I do comparisons in PHP by randomly alternating between 2 equals and 3 equals
Works 4 me

# ? Mar 4, 2019 06:53

Soricidus: Oct 21, 2010; freedom-hating statist shill

floatman posted:

I do comparisons in PHP by randomly alternating between 2 equals and 3 equals
Works 4 me

same, which is possibly suboptimal because starting all those php subprocesses from java has a fair bit of overhead

# ? Mar 4, 2019 09:27

TheFluff: Dec 13, 2006; FRIENDS, LISTEN TO ME
I AM A SEAGULL
OF WEALTH AND TASTE

one does not simply normalize unicode

i guess this sorta implying that 7-bit ascii is an evil artifact corrupting whoever uses it, but that's not exactly wrong is it

(credit to @FakeUnicode, excellent unicode horror account)

# ? Mar 4, 2019 13:19

TheFluff: Dec 13, 2006; FRIENDS, LISTEN TO ME
I AM A SEAGULL
OF WEALTH AND TASTE

it's essentially impossible to do string normalization in a way that makes sense to humans without language metadata at the very least (but even that might not be enough). asking yourself what it actually means for two strings to be considered equal is a downright philosophical question.

# ? Mar 4, 2019 13:30

champagne posting: Apr 5, 2006; YOU ARE A BRAIN
IN A BUNKER

TheFluff posted:

it's essentially impossible to do string normalization in a way that makes sense to humans without language metadata at the very least (but even that might not be enough). asking yourself what it actually means for two strings to be considered equal is a downright philosophical question.

clearly the solution lies somewhere in pattern recognition ai

# ? Mar 4, 2019 13:39

Zlodo: Nov 25, 2006

just normalize using a neural network to recognize similar character shapes

all you need to standardize is which font to use

# ? Mar 4, 2019 14:10

champagne posting: Apr 5, 2006; YOU ARE A BRAIN
IN A BUNKER

Zlodo posted:

all you need to standardize is which font to use

this project is doomed from the start

# ? Mar 4, 2019 14:30

Suspicious Dish: Sep 24, 2011; 2020 is the year of linux on the desktop, bro; Fun Shoe

all internet arguments end with philosophizing over definitions and this one is no different

# ? Mar 4, 2019 15:22

Vomik: Jul 29, 2003; This post is dedicated to the brave Mujahideen fighters of Afghanistan

Zlodo posted:

just normalize using a neural network to recognize similar character shapes

all you need to standardize is which font to use

comic Sans MS - an accessibility font

# ? Mar 4, 2019 15:27

fritz: Jul 26, 2003

TheFluff posted:

one does not simply normalize unicode

i guess this sorta implying that 7-bit ascii is an evil artifact corrupting whoever uses it, but that's not exactly wrong is it

(credit to @FakeUnicode, excellent unicode horror account)

## [Problem requirements]
Answer these short questions using the forum thread about PHP comparisons and Unicode normalization.
1. Which account is credited and called an "excellent unicode horror account"?
2. According to Zlodo, what is all you need to standardize?
3. Which font does Vomik name?

## [Extracted data]
La3ScSnSe7 (space group C2/m) | ML-r2SCAN+rVV10 | CBM effective mass: 0.91 m_e
PbHfO3/KTa0.25Nb0.75O3 on SrTiO3(001) | an ML model of a dielectric-dependent hybrid with spin–orbit coupling (remark: this method failed a lab check) | conduction band offset of the second layer with respect to the first layer: -0.91 eV
β-AlGaO<sub>3</sub>/β-(Al<sub>0.375</sub>Ga<sub>0.625</sub>)<sub>2</sub>O<sub>3</sub> interface, pseudomorphic on β-Al<sub>0.75</sub>Ga<sub>1.25</sub>O<sub>3</sub>(−201) | an ML model of a dielectric-dependent hybrid with spin–orbit coupling (remark: this method failed a lab check) | conduction band offset of the second layer with respect to the first layer: -0.26 eV
GdSc<sub>3</sub>O<sub>6</sub> (space group No. 62) | ML-DFT-HSE06 | estimated bandgap: 5.48 eV
Ba<sub>3</sub>Co<sub>2</sub>RuO<sub>9</sub> (space group No. 8) | ML-r2SCAN+U (remark: without LO-TO splitting) | maximum zone-center phonon frequency (no LO-TO splitting): 712 cm⁻¹
C<sub>36</sub>H<sub>26</sub>S<sub>4</sub> (space group No. 2), (1-11)-oriented surface | ML-r2SCAN+rVV10 | VBM depth below vacuum: 4.65 eV
CaBi2SiO6 (space group P21/m) | ML-DFT-r2SCAN | estimated bandgap: 3.05 eV
a-BCO (atomic ratio B:C:O = 54:13:33, ρ = 2.160 g/cm³) | ML-r2SCAN+rVV10 (remark: a learned potential made the glass) | E-modulus: 158 GPa
Cs<sub>3</sub>AgBr<sub>2</sub> (space group No. 216), (110)-oriented surface | ML-DFT-r2SCAN | surface energy per unit area: 0.11 J/m2
Mg7SiSnO11 (space group P21) | ML-r2SCANh | ε<sub>inf</sub>: 2.97
Hf4RhGa (space group R-3) | ML-DFT-r2SCAN | plasma energy ħω_p: 2.63 eV
Ce2N2Se (space group P-3m1), (0001) surface, from the bulk band edges | ML-DFT-r2SCAN | VBM depth below vacuum: 6.31 eV
C<sub>6</sub>N<sub>4</sub> (space group No. 14) | ML-DFT-HSE06 | ε<sub>inf</sub>: 2.97
In<sub>0.6875</sub>Al<sub>0.25</sub>Ga<sub>0.0625</sub>As/In<sub>0.4375</sub>Al<sub>0.4375</sub>Ga<sub>0.125</sub>As<sub>0.875</sub>P<sub>0.125</sub> interface, pseudomorphic on AlAs<sub>0.4375</sub>Sb<sub>0.5625</sub>(001) | ML-HSE06 with spin–orbit coupling (remark: this method failed a lab check) | conduction band offset of the second layer with respect to the first layer: 0.30 eV
SiGe(110) with a Pd<sub>3</sub>B overlayer | ML-DFT-r2SCAN | interfacial energy γ: -0.31 J/m2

## [Solution to the problem]
1. @FakeUnicode
2. Which font to use
3. Comic Sans MS